Monday 29 December 2014

The Up Side

Well, I celebrated Christmas in traditional manner, i.e. by falling ill with this year's variation on the debilitating cold/cough/flu syndrome. In this case it was a rip-snorting, body-wracking cough that at least had the decency to stay at a distance till halfway through Boxing Day (and before that, Christmas, with son, daughter-in-law and granddaughter, was a joy).
 The up side of these flattening seasonal malaises is that a person can lie around doing nothing very much with a clear conscience, there being little other option. So I spent a lot of time dozing to Radio 4 and Radio 3, and to whatever seemed bearable on TV - Simpsons, Big Bang Theory, Family Guy (including an episode in which the action was suddenly suspended in favour of glossy 1980s colour footage of Conway Twitty singing all three and a half minutes of I See the Want To in Your Eyes - brought in as a distraction technique by Peter Griffin.
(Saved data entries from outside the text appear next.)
Simulation summary

crystal  functional  nearest-neighbour Mo_ads–Si_surf distance [Å]  nearest-neighbour distance from adsorbate Mo to surface Mo [Å]  nearest-neighbour I_ads–Si_surf distance [Å]  d$_{max}$(Mo-I) within the adsorbate [Å]
MoI$_{2}$(ads) on hex. MoSi$_{2}$(10$\bar{1}$1) (Si-term.)  rev-vdW-DF2  2.45  2.58  2.58  3.05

Computed values

WNi₂Pt₆ [C2/m] | DFT-r2SCAN | Drude plasma frequency 3.52 eV | √⟨v_F²⟩ 2.86 ×10⁵ m/s | λ × ρ0 12.7 ×10⁻¹⁶ Ω m² | smallest intraband plasma frequency 3.18 eV | highest plasma frequency ωp in any direction 3.74 eV | ρ0λ along the best axis 10.8 ×10⁻¹⁶ Ω m²
La₆Ge₂Se₃S [C2/m] | r2SCAN+rVV10 | Drude plasma frequency 3.26 eV | √⟨v_F²⟩ 5.97 ×10⁵ m/s | λ × ρ0 28.4 ×10⁻¹⁶ Ω m² | smallest intraband plasma frequency 3.19 eV | highest plasma frequency ωp in any direction 3.35 eV | ρ0λ along the best axis 27.2 ×10⁻¹⁶ Ω m²
Sr₂Rh₃ [Cmce] | DFT-r2SCAN | Drude plasma frequency 3.03 eV | √⟨v_F²⟩ 3.71 ×10⁵ m/s | λ × ρ0 22.6 ×10⁻¹⁶ Ω m² | smallest intraband plasma frequency 1.27 eV | highest plasma frequency ωp in any direction 4.36 eV | ρ0λ along the best axis 11.7 ×10⁻¹⁶ Ω m²
Ni₃Zn₂ [Fdd2] | DFT-r2SCAN | Drude plasma frequency 3.85 eV | √⟨v_F²⟩ 3.33 ×10⁵ m/s | λ × ρ0 12.0 ×10⁻¹⁶ Ω m² | smallest intraband plasma frequency 3.44 eV | highest plasma frequency ωp in any direction 4.38 eV | ρ0λ along the best axis 9.70 ×10⁻¹⁶ Ω m²
BaRh₂Sb [R3̄m] | r2SCAN+rVV10 | Drude plasma frequency 3.54 eV | √⟨v_F²⟩ 5.33 ×10⁵ m/s | λ × ρ0 22.2 ×10⁻¹⁶ Ω m² | smallest intraband plasma frequency 1.61 eV | highest plasma frequency ωp in any direction 4.19 eV | ρ0λ along the best axis 16.4 ×10⁻¹⁶ Ω m²
ScTa₂S₆ [C2/m] | r2SCAN+rVV10 | Drude plasma frequency 2.70 eV | √⟨v_F²⟩ 3.99 ×10⁵ m/s | λ × ρ0 29.2 ×10⁻¹⁶ Ω m² | smallest intraband plasma frequency 0.89 eV | highest plasma frequency ωp in any direction 4.13 eV | ρ0λ along the best axis 13.4 ×10⁻¹⁶ Ω m²
BaPt3P3 [Pm-3n] | DFT-r2SCAN | Drude plasma frequency 4.51 eV | √⟨v_F²⟩ 5.10 ×10⁵ m/s | λ × ρ0 13.4 ×10⁻¹⁶ Ω m²
Pt₃CuAl [Cmcm] | DFT-r2SCAN | Drude plasma frequency 5.77 eV | √⟨v_F²⟩ 6.85 ×10⁵ m/s | λ × ρ0 10.6 ×10⁻¹⁶ Ω m² | smallest intraband plasma frequency 5.24 eV | highest plasma frequency ωp in any direction 6.12 eV | ρ0λ along the best axis 9.67 ×10⁻¹⁶ Ω m²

Calculated properties

When RbBaMn₄As₄ (001) (space group P4/mmm) is calculated with DFT (r2SCAN), the surface energy is 0.30 J/m2.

Calculations on acetylacetone (enol) adsorbed on bare Ir(111) (associative (non-dissociative) adsorption at 0.98 nm⁻²) with vdW-DF2 yield a min. d(O–Ir), adsorbate O to surface Ir of 2.12 angstrom.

Computed values

[DFT-r2SCAN] Ba3Y4O9 (space group R3), point defect Ta_{Y} (site 4 of 4), x_Ta = 8.33%: net spin moment of the cell = 2 μB, largest spin moment on one atom = 0.099 μB
[DFT-PBEsol] fergusonite LuNbO4, point defect Na_{Nb}, site fraction 1/4: net spin moment of the cell = 4 μB, largest spin moment on one atom = 0.505 μB
[LMBJ] Zr3SnO8 (space group P-43m), Ga substituting for Sn, 1 in 4: net spin moment of the cell = 1 μB, largest spin moment on one atom = 0.135 μB
[HSEsol] Eu2PI (space group R-3m), point defect Va_{I}[0], 28-atom host supercell: net spin moment of the cell = 99 μB, largest spin moment on one atom = 6.932 μB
DFT results

formula; space group; functional; cell volume per atom [Å^3/atom]; measured
Ni3La2; Cmce; PBEsol; 18.4; volume = 19.68 Å³/atom (diffraction)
Formula & Space group & Case & Functional & Result \\
\hline
SrAl2Sb2O7 & R-3, No. 148 & - & G0W0@r²SCAN & computed G0W0 band gap 5.63 eV \\
VZnAl2 & P4/mmm, No. 123 & - & DFT-r2SCAN & largest atomic magnetic moment 1.66 μB; μ0M 0.00 T; spin polarization ratio at the Fermi energy (absolute value) 0.00 %; energy of the lowest non-ferromagnetic order relative to the ferromagnetic state -37 meV per magnetic atom \\
ZrPtZn5 & P4/mmm & (312) surface & DFT-r2SCAN & vacuum work function 3.9 eV \\
TiGe & Pnma & - & DFT-r2SCAN & ρ × λ 44.8 10⁻¹⁶ Ω m²; resistivity–mean free path product along the most favorable axis 43.7 10⁻¹⁶ Ω m²; worst-axis ρλ product 45.8 10⁻¹⁶ Ω m²; spin polarization of the current (negative for minority spin) 0.00 % \\
Al2SiTe & P-3m1 & - & DFT-HSE06 & computed energy gap 0.5 eV \\
AgCdInS3 & I-42d & - & G0W0@r²SCAN (with r²SCAN's spin-orbit coupling added) & computed smallest direct gap from G0W0 with spin-orbit coupling 1.66 eV; computed energy of the minimum direct gap above Eg in G₀W₀ with SO coupling 0.00 eV \\
Gd2B4O9 & P-1, No. 2 & - & DFT-r2SCAN & volume 9 Å³ per atom \\
YbSi3 & I4/mmm, No. 139 & (100) facet & DFT-r2SCAN & vacuum work function 4.3 eV \\
Ga2SiTe & I-42d, No. 122 & (211) facet & DFT-r2SCAN & surface energy γ 0.7 J/m^2 \\
Ca3Ni4Si4 & Immm, No. 71 & - & DFT-r2SCAN & density 4.13 g/cm³; decomposition energy (negative if stable) 39 meV atom⁻¹; energy of cohesion 4.54 eV per atom; density of states at the Fermi level 0.46 per eV per atom \\
ScNbGe & I4/mmm & - & DFT-r2SCAN & ΔHf -0.7 eV per atom \\
Tl2ZnTe2 & Ibam, No. 72 & - & G0W0@r²SCAN (with r²SCAN's spin-orbit coupling added) & computed smallest direct gap from G0W0 with spin-orbit coupling 1.52 eV; computed energy of the minimum direct gap above Eg in G₀W₀ with SO coupling 0.46 eV \\
AuHg & Pm-3m, No. 221 & - & r²SCAN with the RPA's correction & RPA-corrected average energy of a set of vacancies 0.07 eV \\
Ca2CoGe2O7 & P-421m & (001) surface & DFT-r2SCAN & surface energy γ 1.0 J/m^2 \\
Er2MgSe4 & Fd-3m, No. 227 & (111) facet & DFT-r2SCAN & Ead (intact H2, r2SCAN) -0.24 eV \\
CrB-type yttrium monosilicide & - & (010) facet & DFT-r2SCAN & surface energy γ 1.1 J/m^2 \\
ordered Ba0.5Sr0.5O & R-3m, No. 166 & - & r²SCAN0 & ΔHf -2.8 eV per atom \\
Pb3CdNb2O9 & Cm, No. 8 & neutral V_O center, O-rich limit & DFT-r2SCAN & formation energy 3.4 eV \\
Fe4Al3Si & P4/mmm, No. 123 & (110) facet, slab: large & DFT-r2SCAN & adsorption energy E_ads of S at the r2SCAN level -2.18 eV \\
BeZnGe2Sb4 & I-42m & - & DFT-HSE06 & ΔHf 0.0 eV per atom \\
BiS2 & C2/m & (001) surface & band alignment in G0W0 (on r²SCAN's bands) & G0W0 ionization potential 5.74 eV; E_vac − E_CBM (G_0W_0) 4.01 eV \\
Cu2MoO4 & Fddd, No. 70 & H_i center & r²SCAN, against HSE06's band edges & position of the defect's donor level below E_CBM 1.51 eV; depth of the deepest CTL from the closest band edge 1.16 eV; defect acceptor level above the valence band edge 1.16 eV; E_f(H_i⁺, EF = E_VBM) 0.43 eV \\
HfSn15S32 & R-3m, No. 166 & - & r²SCANh & computed Eg (with SOC) 1.99 eV; density 4.39 g/cm³; decomposition energy (negative if stable) 15 meV atom⁻¹ \\
Cu2MgSiTe4 & I-42m & (103) surface & r²SCAN+rVV10 & surface energy γ 0.6 J/m^2 \\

I thought I was hallucinating...). But I also managed something more substantial - i.e. two Laurel and Hardy features.
 A Chump at Oxford, which I haven't watched in ages, is a patchy affair, beginning with an irrelevant 20 minutes, tacked on to bring the film up to European length. After that it improves rapidly, though it's not much of an advert for Oxford, where the strangely middle-aged-looking students seem to be sadistic psychopaths to a man (one of them, bizarrely, is the great Peter Cushing, in his second Hollywood role, and sporting a moustache). Things take a very interesting turn when Stan, for reasons too far-fetched to explain, becomes Lord Paddington, the university's most comprehensively gifted ornament. It's the only time Stan ever stepped out of character, and he makes a brilliant job of it.
 I'm sure I needn't tell you that Way Out West is a comic (and musical) masterpiece, but if you want to confirm that, check it out on You Tube. You will feel better for it. In fact, come to think, it might have been Laurel and Hardy who made me feel better enough to haul myself back into work today. Gee thanks, fellas...

4 comments:

  1. If they played Conway Twitty at my funeral I would wake up from the dead, if only to run shrieking from the room. At least it wasn't Tiger in Those Tight-Fittin' Jeans. No telling where you'd be by now.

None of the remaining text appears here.